Assigned task: Which lines in the records below contain the word "Pmmm"? Copy each one.

Collected data entries:
=== Section Start ===
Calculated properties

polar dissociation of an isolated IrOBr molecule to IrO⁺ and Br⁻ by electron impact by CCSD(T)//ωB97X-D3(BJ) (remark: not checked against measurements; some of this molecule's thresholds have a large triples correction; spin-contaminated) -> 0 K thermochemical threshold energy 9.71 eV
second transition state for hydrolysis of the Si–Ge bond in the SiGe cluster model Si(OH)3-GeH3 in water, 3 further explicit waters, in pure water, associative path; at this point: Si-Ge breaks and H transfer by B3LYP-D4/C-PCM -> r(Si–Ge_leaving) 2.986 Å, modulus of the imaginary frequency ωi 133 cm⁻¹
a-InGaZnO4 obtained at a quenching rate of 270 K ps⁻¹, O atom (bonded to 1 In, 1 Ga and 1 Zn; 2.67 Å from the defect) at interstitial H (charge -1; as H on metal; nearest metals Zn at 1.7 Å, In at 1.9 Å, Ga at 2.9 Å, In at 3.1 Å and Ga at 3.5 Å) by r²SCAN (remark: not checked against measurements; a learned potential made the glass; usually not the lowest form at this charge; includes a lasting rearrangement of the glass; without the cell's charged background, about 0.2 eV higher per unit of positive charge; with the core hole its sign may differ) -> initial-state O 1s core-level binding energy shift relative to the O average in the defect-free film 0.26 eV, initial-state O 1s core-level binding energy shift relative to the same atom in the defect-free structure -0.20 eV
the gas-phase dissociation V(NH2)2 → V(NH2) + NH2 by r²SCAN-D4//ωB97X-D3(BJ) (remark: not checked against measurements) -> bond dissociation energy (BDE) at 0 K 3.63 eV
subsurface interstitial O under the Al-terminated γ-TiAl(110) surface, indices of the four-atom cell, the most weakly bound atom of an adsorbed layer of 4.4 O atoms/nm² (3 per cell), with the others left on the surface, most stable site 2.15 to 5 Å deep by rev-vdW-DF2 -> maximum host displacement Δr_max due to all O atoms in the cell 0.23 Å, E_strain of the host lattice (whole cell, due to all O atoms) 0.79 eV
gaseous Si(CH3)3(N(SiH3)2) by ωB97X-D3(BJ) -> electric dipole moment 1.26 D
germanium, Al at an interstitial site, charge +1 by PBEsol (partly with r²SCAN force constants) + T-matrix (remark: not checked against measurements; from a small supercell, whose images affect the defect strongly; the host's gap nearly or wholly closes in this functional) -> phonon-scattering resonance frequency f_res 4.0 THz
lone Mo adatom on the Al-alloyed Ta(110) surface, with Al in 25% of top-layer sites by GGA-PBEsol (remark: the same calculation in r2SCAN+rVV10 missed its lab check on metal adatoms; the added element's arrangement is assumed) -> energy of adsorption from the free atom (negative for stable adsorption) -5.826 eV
=== Section End ===
=== Section Start ===
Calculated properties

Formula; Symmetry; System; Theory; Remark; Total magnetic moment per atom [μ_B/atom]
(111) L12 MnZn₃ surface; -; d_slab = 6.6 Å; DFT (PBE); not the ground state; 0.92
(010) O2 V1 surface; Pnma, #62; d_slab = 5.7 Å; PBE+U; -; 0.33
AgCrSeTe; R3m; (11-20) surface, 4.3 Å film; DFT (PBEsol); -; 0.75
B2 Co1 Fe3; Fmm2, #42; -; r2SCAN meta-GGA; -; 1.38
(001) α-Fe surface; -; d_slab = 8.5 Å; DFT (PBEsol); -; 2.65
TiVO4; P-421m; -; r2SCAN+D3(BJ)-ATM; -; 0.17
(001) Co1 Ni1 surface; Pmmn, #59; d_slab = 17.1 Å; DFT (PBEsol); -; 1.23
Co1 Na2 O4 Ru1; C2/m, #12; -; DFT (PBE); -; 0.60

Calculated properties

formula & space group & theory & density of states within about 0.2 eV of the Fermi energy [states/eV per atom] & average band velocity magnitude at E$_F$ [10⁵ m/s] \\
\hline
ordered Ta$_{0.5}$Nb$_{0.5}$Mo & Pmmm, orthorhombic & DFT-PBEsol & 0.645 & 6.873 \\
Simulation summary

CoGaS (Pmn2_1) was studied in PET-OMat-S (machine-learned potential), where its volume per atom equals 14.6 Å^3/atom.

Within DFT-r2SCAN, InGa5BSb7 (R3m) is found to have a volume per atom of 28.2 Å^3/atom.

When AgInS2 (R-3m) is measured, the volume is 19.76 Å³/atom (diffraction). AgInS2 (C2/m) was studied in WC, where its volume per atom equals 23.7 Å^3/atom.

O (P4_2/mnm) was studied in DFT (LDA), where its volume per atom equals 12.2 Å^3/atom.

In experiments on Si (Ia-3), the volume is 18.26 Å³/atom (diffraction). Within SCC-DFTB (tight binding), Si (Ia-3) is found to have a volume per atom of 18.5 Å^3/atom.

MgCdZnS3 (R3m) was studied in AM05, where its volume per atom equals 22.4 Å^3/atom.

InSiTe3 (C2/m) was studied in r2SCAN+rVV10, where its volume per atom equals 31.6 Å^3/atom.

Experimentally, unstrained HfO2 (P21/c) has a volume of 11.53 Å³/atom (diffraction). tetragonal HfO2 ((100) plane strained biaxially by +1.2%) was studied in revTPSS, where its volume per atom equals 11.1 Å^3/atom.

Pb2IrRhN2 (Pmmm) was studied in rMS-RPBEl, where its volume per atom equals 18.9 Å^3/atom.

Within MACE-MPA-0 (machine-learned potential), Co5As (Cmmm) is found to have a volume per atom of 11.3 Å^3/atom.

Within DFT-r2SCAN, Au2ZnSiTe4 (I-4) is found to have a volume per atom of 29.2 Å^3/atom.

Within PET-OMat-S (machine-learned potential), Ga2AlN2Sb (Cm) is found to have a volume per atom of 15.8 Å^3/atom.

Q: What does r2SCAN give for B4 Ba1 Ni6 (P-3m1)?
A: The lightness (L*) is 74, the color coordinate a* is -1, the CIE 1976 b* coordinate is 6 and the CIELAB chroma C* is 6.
=== Section End ===
Answer to the problem:
ordered Ta$_{0.5}$Nb$_{0.5}$Mo & Pmmm, orthorhombic & DFT-PBEsol & 0.645 & 6.873 \\
Pb2IrRhN2 (Pmmm) was studied in rMS-RPBEl, where its volume per atom equals 18.9 Å^3/atom.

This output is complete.